The model relies on a custom modeling file, you need to add trust_remote_code=True to use it.

from transformers import AutoModel, AutoTokenizer

model = AutoModel.from_pretrained("ccdv/lsg-bart-large-4096", trust_remote_code=True)
tokenizer = AutoTokenizer.from_pretrained("ccdv/lsg-bart-large-4096")

Parameters

You can change various parameters like:

the number of global tokens (num_global_tokens=1)
local block size (block_size=128)
sparse block size (sparse_block_size=128)
sparsity factor (sparsity_factor=2)
mask_first_token (mask first token since it is redundant with the first global token)
see config.json file

Default parameters work well in practice. If you are short on memory, reduce block sizes, increase sparsity factor and remove dropout in the attention score matrix.

from transformers import AutoModel

model = AutoModel.from_pretrained("ccdv/lsg-bart-large-4096", 
    trust_remote_code=True, 
    num_global_tokens=16,
    block_size=64,
    sparse_block_size=64,
    attention_probs_dropout_prob=0.0,
    sparsity_factor=4,
    sparsity_type="none",
    mask_first_token=True
)

Sparse selection type

There are 6 different sparse selection patterns. The best type is task - dependent. If sparse_block_size = 0 or sparsity_type="none", only local attention is considered. Note that for sequences with length < 2*block_size, the type has no effect.

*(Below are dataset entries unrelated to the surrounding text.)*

DFT results

With LDA, we obtain for the CdNa$_{2}$SiSe$_{4}$ (100) surface (space group I$\bar{4}$2m) (11.2 Å film) an electron affinity of 4.2 eV.

With optB88-vdW, we obtain for a two-dimensional (2D) nanosheet of bismuth tribromide (space group P2$_{1}$/c) (1 layer) an electron affinity of 4.6 eV.

With mTASK, we obtain for the (010) surface of KBr3 (space group P-1) (12.3 Å film) an electron affinity of 4.5 eV.

Calculations on the (010) surface of InGaTe3 (space group Cc) (19.2 Å film) with r2SCAN yield an electron affinity of 4.3 eV.

Calculations on the BiCuS$_{2}$ (100) surface (space group Fdd2) (7.6 Å film) with MS-PBEl yield an electron affinity of 3.1 eV.

Calculations on the PdLaP (11$\bar{2}$0) surface (space group P6$_{3}$/mmc) (4.2 Å film) with PBEsol yield an electron affinity of 3.3 eV.

Calculations on the PtSrBa (11$\bar{2}$0) surface (space group P3m1) (4.4 Å film) with HSE03 yield an electron affinity of 2.3 eV.

Calculations on the sodium aurate (100) surface (space group Cmcm) (7.2 Å film) with LDA yield an electron affinity of 4.3 eV.

Calculations on the (100) surface of CaTiN2 (space group Pmmn) (5.4 Å film) with r2SCAN+rVV10 yield an electron affinity of 1.9 eV.

With vdW-DF3-opt1, we obtain for the Zn$_{2}$SrK$_{2}$S$_{4}$ (010) surface (space group C2/m) (8.0 Å film) an electron affinity of 3.1 eV.

With LDA, we obtain for a sheet of Te2Se (space group P63mc) (4 layers) (remark: doubtful) an electron affinity of 5.8 eV.

Calculations on a sheet of Na2PtI6 (space group R-3) (1 layer) with r2SCAN+D3(BJ) yield an electron affinity of 4.9 eV.

With vdW-DF2, we obtain for the Al$_{2}$In$_{3}$P$_{3}$Sb$_{2}$ (010) surface (space group Cm) (4.2 Å film) an electron affinity of 3.9 eV.

Calculations on the ordered InP$_{0.6}$Sb$_{0.4}$ (100) surface (space group C2) (19.4 Å film) with HSE06 yield an electron affinity of 3.3 eV.

With HSE06, we obtain for the (11-20) surface of Cd5S3Te2 (space group R3m) (8.6 Å film) an electron affinity of 3.9 eV.

Calculations on a two-dimensional (2D) nanosheet of ordered GeSe$_{0.5}$Te$_{0.5}$ (space group Pmc2$_{1}$) (1 layer) with LDA yield an electron affinity of 3.7 eV.

Calculations on the Ga$_{2}$InAsSb$_{2}$ (100) surface (space group Imm2) (8.6 Å film) with r2SCAN yield an electron affinity of 3.9 eV.

Calculations on the ScYN$_{2}$ (110) surface (space group I4$_{1}$/amd) (16.6 Å film) with r2SCAN+D3(BJ)-ATM yield an electron affinity of 2.4 eV.

Calculations on Bi on the Pt site (next to 3 Se and 3 Te) in a sheet of Pt$_{3}$Se$_{4}$Te$_{2}$ (1 in 9) with MS2 (remark: doubtful) yield an electron affinity of 4.8 eV.

With PBEsol, we obtain for the (001) surface of NaLiZnSe2 (space group C2/m) (7.9 Å film) an electron affinity of 2.6 eV.

With LDA, we obtain for the (11-20) surface of KZnP (space group P-6m2) (10.1 Å film) an electron affinity of 2.6 eV.

Calculations on the BiAg$_{2}$SbSe$_{4}$ (110) surface (space group Imma) (8.6 Å film) with HSE06 yield an electron affinity of 4.0 eV.

Calculations on the TlBa$_{2}$PCl$_{2}$ (11$\bar{2}$0) surface (space group P$\bar{6}$m2) (6.6 Å film) with r2SCAN yield an electron affinity of 2.4 eV.

Calculations on a two-dimensional (2D) nanosheet of ordered PtS$_{0.5}$Se$_{1.5}$ with HISS (remark: doubtful) yield an electron affinity of 4.4 eV.

Calculations on the WZrMn$_{2}$O$_{8}$ (010) surface (space group Cmmm) (10.5 Å film) with HSE06 (remark: not the ground state) yield an electron affinity of 5.3 eV.

With r2SCAN, we obtain for the KCNSe (010) surface (space group Pbcm) (16.7 Å film) an electron affinity of 1.6 eV.

Calculations on the Ag$_{2}$GeS$_{3}$ (100) surface (space group Imm2) (7.6 Å film) with BEEF-vdW yield an electron affinity of 4.4 eV.

Calculations on the AlGa$_{2}$N$_{2}$P (100) surface (space group Imm2) (10.2 Å film) with PBEsol+D3(BJ) yield an electron affinity of 3.8 eV.

With BLYP, we obtain for the (010) surface of AuGaTe3 (space group P-1) (12.8 Å film) an electron affinity of 4.2 eV.

Calculations on a sheet of Mo2S2SeTe (space group Pm) (1 layer) with LDA (remark: doubtful) yield an electron affinity of 4.0 eV.

With BEEF-vdW, we obtain for the (001) surface of PbSnSe2 (space group Cmmm) (15.1 Å film) an electron affinity of 3.9 eV.

With HSE06, we obtain for the (110) surface of Na4GaI5 (space group C2/m) (8.6 Å film) an electron affinity of 2.1 eV.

sparsity_type="bos_pooling" (new)
- weighted average pooling using the BOS token
- Works best in general, especially with a rather large sparsity_factor (8, 16, 32)
- Additional parameters: None
sparsity_type="norm", select highest norm tokens
- Works best for a small sparsity_factor (2 to 4)
- Additional parameters: None
sparsity_type="pooling", use average pooling to merge tokens
- Works best for a small sparsity_factor (2 to 4)
- Additional parameters: None
sparsity_type="lsh", use the LSH algorithm to cluster similar tokens
- Works best for a large sparsity_factor (4+)
- LSH relies on random projections, thus inference may differ slightly with different seeds
- Additional parameters: lsg_num_pre_rounds=1, pre merge tokens n times before computing centroids
sparsity_type="stride", use a striding mecanism per head
- Each head will use different tokens strided by sparsify_factor
- Not recommended if sparsify_factor > num_heads
sparsity_type="block_stride", use a striding mecanism per head
- Each head will use block of tokens strided by sparsify_factor
- Not recommended if sparsify_factor > num_heads

Tasks

Seq2Seq example for summarization

from transformers import AutoModelForSeq2SeqLM, AutoTokenizer

model = AutoModelForSeq2SeqLM.from_pretrained("ccdv/lsg-bart-large-4096", 
    trust_remote_code=True, 
    pass_global_tokens_to_decoder=True, # Pass encoder global tokens to decoder
)
tokenizer = AutoTokenizer.from_pretrained("ccdv/lsg-bart-large-4096")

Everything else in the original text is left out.